INSTRUCTIONS FOR THE TASK — Search the entries for the word "states". Copy every line that holds it.

Source data —
________________________________________
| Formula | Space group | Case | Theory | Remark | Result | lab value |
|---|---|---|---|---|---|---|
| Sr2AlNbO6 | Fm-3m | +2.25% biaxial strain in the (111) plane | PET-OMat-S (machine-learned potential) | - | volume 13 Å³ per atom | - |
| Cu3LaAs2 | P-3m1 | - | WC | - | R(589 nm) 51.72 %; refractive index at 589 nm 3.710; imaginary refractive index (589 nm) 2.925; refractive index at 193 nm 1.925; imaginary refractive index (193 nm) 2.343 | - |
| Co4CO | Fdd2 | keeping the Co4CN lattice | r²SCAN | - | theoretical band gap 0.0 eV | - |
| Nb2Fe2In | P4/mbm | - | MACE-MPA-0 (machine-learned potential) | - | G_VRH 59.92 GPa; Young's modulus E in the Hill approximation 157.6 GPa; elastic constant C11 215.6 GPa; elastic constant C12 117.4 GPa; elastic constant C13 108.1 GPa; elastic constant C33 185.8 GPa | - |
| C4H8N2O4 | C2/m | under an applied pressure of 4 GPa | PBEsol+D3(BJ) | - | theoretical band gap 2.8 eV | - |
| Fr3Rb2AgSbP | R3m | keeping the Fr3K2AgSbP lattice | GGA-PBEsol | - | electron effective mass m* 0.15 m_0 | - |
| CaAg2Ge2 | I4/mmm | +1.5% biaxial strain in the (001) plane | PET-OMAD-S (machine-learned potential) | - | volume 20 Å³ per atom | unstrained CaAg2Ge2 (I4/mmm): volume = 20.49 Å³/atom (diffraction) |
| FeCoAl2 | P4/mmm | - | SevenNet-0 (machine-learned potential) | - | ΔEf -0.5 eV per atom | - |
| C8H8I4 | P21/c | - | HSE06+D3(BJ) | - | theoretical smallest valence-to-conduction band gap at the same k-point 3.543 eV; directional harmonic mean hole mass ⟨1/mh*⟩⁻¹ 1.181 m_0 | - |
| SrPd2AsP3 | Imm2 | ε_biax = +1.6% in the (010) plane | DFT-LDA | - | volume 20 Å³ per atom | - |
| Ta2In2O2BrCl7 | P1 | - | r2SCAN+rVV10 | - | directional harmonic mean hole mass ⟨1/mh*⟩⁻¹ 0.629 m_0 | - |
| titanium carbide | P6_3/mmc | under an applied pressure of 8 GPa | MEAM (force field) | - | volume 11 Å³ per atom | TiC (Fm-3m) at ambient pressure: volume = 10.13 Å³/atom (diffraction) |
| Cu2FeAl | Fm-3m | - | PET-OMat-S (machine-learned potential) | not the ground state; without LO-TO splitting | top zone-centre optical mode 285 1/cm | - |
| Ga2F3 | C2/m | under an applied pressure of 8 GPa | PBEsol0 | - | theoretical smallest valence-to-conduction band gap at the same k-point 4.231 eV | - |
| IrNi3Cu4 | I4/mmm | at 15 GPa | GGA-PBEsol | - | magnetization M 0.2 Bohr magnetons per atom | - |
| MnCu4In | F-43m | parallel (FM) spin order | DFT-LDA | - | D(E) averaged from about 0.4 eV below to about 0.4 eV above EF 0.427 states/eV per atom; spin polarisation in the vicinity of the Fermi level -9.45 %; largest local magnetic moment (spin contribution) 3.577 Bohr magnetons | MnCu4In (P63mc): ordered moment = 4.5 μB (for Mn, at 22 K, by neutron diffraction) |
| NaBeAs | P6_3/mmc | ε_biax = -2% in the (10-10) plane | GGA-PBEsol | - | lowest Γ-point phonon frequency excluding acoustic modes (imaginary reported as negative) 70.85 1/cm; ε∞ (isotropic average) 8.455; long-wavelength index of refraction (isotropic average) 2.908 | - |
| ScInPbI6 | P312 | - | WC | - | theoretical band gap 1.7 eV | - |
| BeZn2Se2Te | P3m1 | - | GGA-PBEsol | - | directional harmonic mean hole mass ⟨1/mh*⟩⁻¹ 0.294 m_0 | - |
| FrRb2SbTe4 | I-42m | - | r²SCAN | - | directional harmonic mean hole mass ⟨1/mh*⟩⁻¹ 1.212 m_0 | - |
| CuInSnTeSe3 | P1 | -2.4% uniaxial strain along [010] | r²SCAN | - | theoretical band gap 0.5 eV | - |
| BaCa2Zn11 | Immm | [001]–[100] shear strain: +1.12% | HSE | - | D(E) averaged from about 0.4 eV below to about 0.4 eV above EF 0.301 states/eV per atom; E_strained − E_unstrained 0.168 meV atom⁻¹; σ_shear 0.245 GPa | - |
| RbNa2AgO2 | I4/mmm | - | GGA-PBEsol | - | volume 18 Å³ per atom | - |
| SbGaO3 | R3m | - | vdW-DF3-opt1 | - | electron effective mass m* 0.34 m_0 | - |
________________________________________
PROBLEM SOLUTION —
| MnCu4In | F-43m | parallel (FM) spin order | DFT-LDA | - | D(E) averaged from about 0.4 eV below to about 0.4 eV above EF 0.427 states/eV per atom; spin polarisation in the vicinity of the Fermi level -9.45 %; largest local magnetic moment (spin contribution) 3.577 Bohr magnetons | MnCu4In (P63mc): ordered moment = 4.5 μB (for Mn, at 22 K, by neutron diffraction) |
| BaCa2Zn11 | Immm | [001]–[100] shear strain: +1.12% | HSE | - | D(E) averaged from about 0.4 eV below to about 0.4 eV above EF 0.301 states/eV per atom; E_strained − E_unstrained 0.168 meV atom⁻¹; σ_shear 0.245 GPa | - |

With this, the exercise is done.